Despite his stellar season in 2019, the Brewers elected to leave him off the 40-man roster and therefore unprotected in the upcoming Rule 5 Draft. But Hummel remains extremely positive about what his future holds. “I’m ready to help the team win whenever they want to call me up. I think that I can make an impact right now on a major league roster, but obviously we have a lot of very talented players and I will continue to be ready for whenever my name is called.”
Hummel recognizes everything that he has accomplished and how far he has gotten in the game, but he still hungers for more. “I’ve gotten to play at some of the highest levels of baseball, I would consider what I’ve done so far to be a successful career. That being said, I’m not one to settle. I will be happy when I’ve played as long as physically possible and I would love to help a team in the big leagues win a World Series.”

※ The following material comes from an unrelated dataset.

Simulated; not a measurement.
{"formula": "ZnCO3", "space_group": "Pnma", "property": "lattice thermal conductivity", "of": {"temperature_K": 300}, "method": {"name": "the phonons' Boltzmann equation with three-phonon, four-phonon and isotope scattering, and wave-like tunnelling between branches, on forces from r²SCAN", "program": "The DFT code, phono3py 4.13 and FourPhonon 1.3, with our own scripts for the force constants", "known_error": "In our test of r²SCAN near 300 K on 44 crystals that are bonded in three dimensions, it lay typically 13% above single crystals' measured values and 50% above polycrystals', and one in ten was off by a factor of 2."}, "notes": ["The crystal is taken as perfectly ordered, and any mixing of its elements on one kind of site, as in a solid solution, would usually lower the conductivity, and greatly if their masses differ widely.", "The conductivity is a mean over directions, for the perfect lattice as it is at 0 K, whether or not that survives to this temperature.", "The force constants were fitted to the forces in 70 randomly displaced supercells, with Born charges found by perturbation theory with r²SCAN.", "The strongest bonds set the cubic forces' share, which says little of a loosely held atom.", "The carriers' medians are weighted by the heat that each mode carries, and that of the free path needn't be the product of the other two. These medians follow whichever modes still carry the heat, so more scattering can raise them.", "Branches are counted from the lowest at each wavevector.", "The phonons' mesh has 315 wavevectors, and a listed mode's share of the heat is that of all its equivalent wavevectors together. The modes nearest Γ also stand for the longer waves that the mesh misses, so their shares, and those of the lowest frequencies, depend on the mesh.", "Tunnelling between branches is in the conductivity, and is left out of the shares of the heat and of the medians.", "An element's sites are numbered in the order in which the structure lists them.", "Wavevectors q are in the reciprocal axes of the conventional cell.", "The remaining notes are on the crystal's structure and ground state.", "The gap in r²SCAN is typically 20 to 30% too narrow, by our tests."], "values": {"conductivity_W_per_m_K": 3.2, "conductivity_by_axis_W_per_m_K": {"a": 3.3, "b": 3.1, "c": 3.2}, "isotopically_pure_conductivity_W_per_m_K": 3.2, "conductivity_in_100_nm_grains_W_per_m_K": 2.6, "conductivity_by_axis_within_one_100_nm_grain_W_per_m_K": {"a": 2.6, "b": 2.6, "c": 2.6}, "frequency_below_which_heat_is_carried_in_100_nm_grains_cm-1": {"50%": 81, "90%": 224}, "percent_of_heat_by_the_lowest_three_branches_in_100_nm_grains": 63, "lattice_thermal_diffusivity_mm2_per_s": 1.2, "isochoric_heat_capacity_MJ_per_m3_K": 2.71, "heat_carriers": {"median_free_path_nm": 13, "median_speed_km_per_s": 3.0, "median_lifetime_ps": 4.1, "percent_of_heat_capacity_that_carries_half_the_heat": 0.85}, "frequency_below_which_heat_is_carried_cm-1": {"50%": 75, "90%": 201}, "percent_of_heat_by_frequency_cm-1": {"0 to 50": 31, "50 to 100": 39, "100 to 150": 14, "150 to 200": 6, "200 to 250": 4, "250 to 300": 2, "over 300": 4}, "percent_of_heat_by_branch": {"1": 29, "2": 18, "3": 23, "4": 3, "5": 4, "6": 1, "7 to 60": 22}, "modes_that_carry_the_most_heat": [{"branch": 3, "at": "q = (1/7, 0, 0)", "equivalent_wavevectors": 2, "frequency_cm-1": 49, "speed_km_per_s": 5.9, "lifetime_ps": 16, "percent_of_heat": 4.7}, {"branch": 3, "at": "q = (0, 0, 1/9)", "equivalent_wavevectors": 2, "frequency_cm-1": 57, "speed_km_per_s": 6.5, "lifetime_ps": 11, "percent_of_heat": 4.1}, {"branch": 3, "at": "q = (1/7, 0, 1/9)", "equivalent_wavevectors": 4, "frequency_cm-1": 76, "speed_km_per_s": 6.2, "lifetime_ps": 6.3, "percent_of_heat": 3.8}, {"branch": 1, "at": "q = (0, 1/5, 0)", "equivalent_wavevectors": 2, "frequency_cm-1": 28, "speed_km_per_s": 3.1, "lifetime_ps": 35, "percent_of_heat": 3.2}, {"branch": 3, "at": "q = (1/7, 1/5, 0)", "equivalent_wavevectors": 4, "frequency_cm-1": 76, "speed_km_per_s": 6.0, "lifetime_ps": 5.3, "percent_of_heat": 3.0}, {"branch": 1, "at": "q = (1/7, 0, 0)", "equivalent_wavevectors": 2, "frequency_cm-1": 25, "speed_km_per_s": 3.0, "lifetime_ps": 38, "percent_of_heat": 2.9}, {"branch": 1, "at": "q = (1/7, 1/5, 1/9)", "equivalent_wavevectors": 8, "frequency_cm-1": 45, "speed_km_per_s": 3.0, "lifetime_ps": 11, "percent_of_heat": 2.8}, {"branch": 3, "at": "q = (0, 1/5, 0)", "equivalent_wavevectors": 2, "frequency_cm-1": 61, "speed_km_per_s": 6.7, "lifetime_ps": 5.6, "percent_of_heat": 2.4}], "heat_capacity_weighted_anharmonic_linewidth_percent_of_frequency": 3.6, "cubic_forces_at_classical_thermal_displacements_percent_of_harmonic": 13, "four_phonon_percent_of_heat_carrying_phonons_scattering": 8, "tunnelling_percent_of_conductivity": 14}, "measured": ["Measured on ZnCO3 (R-3c): thermal conductivity 3.31 W/(m K) (polycrystal, 99% dense, 308 K, measured on a machined disk).", "Measured on ZnCO3 (R-3c): thermal conductivity 3.43 W/(m K) (polycrystal, 97% dense, 308 K, steady state).", "Measured on ZnCO3 (smithsonite, R-3c): thermal conductivity 2.56 W/(m K) (298 K).", "Measured on ZnCO3 (R-3c): thermal conductivity 3.47 W/(m K) (polycrystal, 308 K, Birch-type apparatus on machined disks)."], "structure": {"cell": {"a": 5.877, "b": 7.531, "c": 4.361}, "sites": [["Zn", "4a", 0, 0, 0], ["C", "4c", 0.1334, 0.25, 0.4988], ["O", "4c", 0.0482, 0.25, 0.2294], ["O", "8d", 0.1818, 0.1021, 0.6326]], "relaxed_in": "r²SCAN", "starting_structure": "a calculated one from the Alexandria database"}, "ground_state": {"method": "r²SCAN", "program": "dft", "energy_above_hull_meV_per_atom": 49, "magnetic_order": "none"}, "notes_on_the_results": {"notes": ["The conductivity would be 8% higher without four-phonon scattering, and 1% higher in the relaxation-time approximation.", "Our own correction for the longest sound waves, which phono3py's mesh samples poorly, gives 14% of the conductivity.", "The grains' walls are taken to scatter every phonon. The conductivity in grains includes 0.46 W/(m K) of tunnelling, which was calculated again with the walls' scattering added to the modes' widths. The values by axis within one grain include tunnelling.", "Tunnelling isn't calculated again for the mean values without four-phonon scattering and with one isotope of each element, but is held at 0.46 W/(m K).", "By the fitted force constants, the lowest optical mode at Γ is 96 cm⁻¹, moving the atoms mostly along a, with 87% of its kinetic energy on Zn and 12% on O (12% on O2); and the lowest mode of the waves that double the cell, at q = (0, 1/2, 0), is 65 cm⁻¹, moving the atoms mostly along a, with 64% of its kinetic energy on Zn and 30% on O (23% on O2). A mode can be low because its atoms are heavy, so these shares needn't show which atom is held most loosely.", "A separate calculation of its harmonic spectrum, by frozen waves, found no imaginary mode at its own wavevectors.", "The remaining notes are on the crystal's structure and ground state.", "The crystal lies 49 meV per atom above another structure of this formula, a measured one (COD 9000099) in space group R-3c."]}, "run_times": {"this_property": ["Drawing of randomly displaced supercells: 3 s on 4 vCPUs (AMD EPYC).", "r²SCAN single point, 60 runs: from 5 s (60 atoms, 2×2×2 k-mesh) to 23 s (100 atoms, 6 k-points) on 16 vCPUs, summing to 13 min.", "r²SCAN single point, 14 runs: from 18 s (60 atoms, 6 k-points) to 26 s (80 atoms, 4 k-points) on 4 vCPUs (Intel Xeon), summing to 5.0 min.", "r²SCAN DFPT permittivity and Born charges with their ground state (20 atoms, 48 k-points, further k-points of its own for the field's response): 19 s on 16 vCPUs (Intel Xeon).", "phono3py and FourPhonon, phonon Boltzmann transport with three-phonon scattering and randomly sampled four-phonon processes, after a fit of force constants to given forces (20 atoms, 315 three-phonon q-points): 4.5 min on 16 vCPUs (AMD EPYC).", "Together these used 5.0 vCPU-hours."]}}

When he does decide it’s time to hang up the spikes, Hummel anticipates remaining involved in the game. “Baseball has always been what I’ve wanted to do. But if I wasn’t playing, I would want to do something in baseball. I would really enjoy working as an agent, or in the sports marketing department for Nike.” His real dream for his post-playing days, however, is to move into a front office role. “What I would really want to do, and hope I can one day when I’m done playing, is to become the general manager of a major league organization. I’ve always wanted to do that and teammates even joke with me and sometimes call me ‘GM Coop.’”
As both a current up-and-coming player as well as a future executive, Cooper understands the value that sabermetrics and advanced statistics have in today’s game. “There are a lot of great statistics such as WAR and wRC+ that can help you determine how much a player is actually benefiting the team. I know that some teams are creating their own stats to in order to do this as well. I think they’re great, and there are some interesting ways of implementing them right now. I think people need to better understand hitting before looking into the stats or metrics, because they only tell you part of the story.”
“As a GM in the future, I think I would look more at something like exit velocity consistency and stats like wRC+, because these things can help you understand the whole hitter. Obviously all these new metrics are very important, they all tell something about what the hitter is doing and can all be used in a proper manner to help hitters. But I think some people go about it the wrong way, more so at the youth and high school level.”
Hummel turns 25 in a few days, and barring something unforeseen, he figures to begin the 2020 season in the mix for at-bats at the Triple-A level. That would put him right on the doorstep of the big leagues, which isn’t a bad place to be for a kid who has been told all throughout his life that he would never make it. “Whether it be size, injury, or playing time, all the way from Little League into professional baseball, I have had to deal with different bumps in the road. Nothing has stopped me, and nothing will!”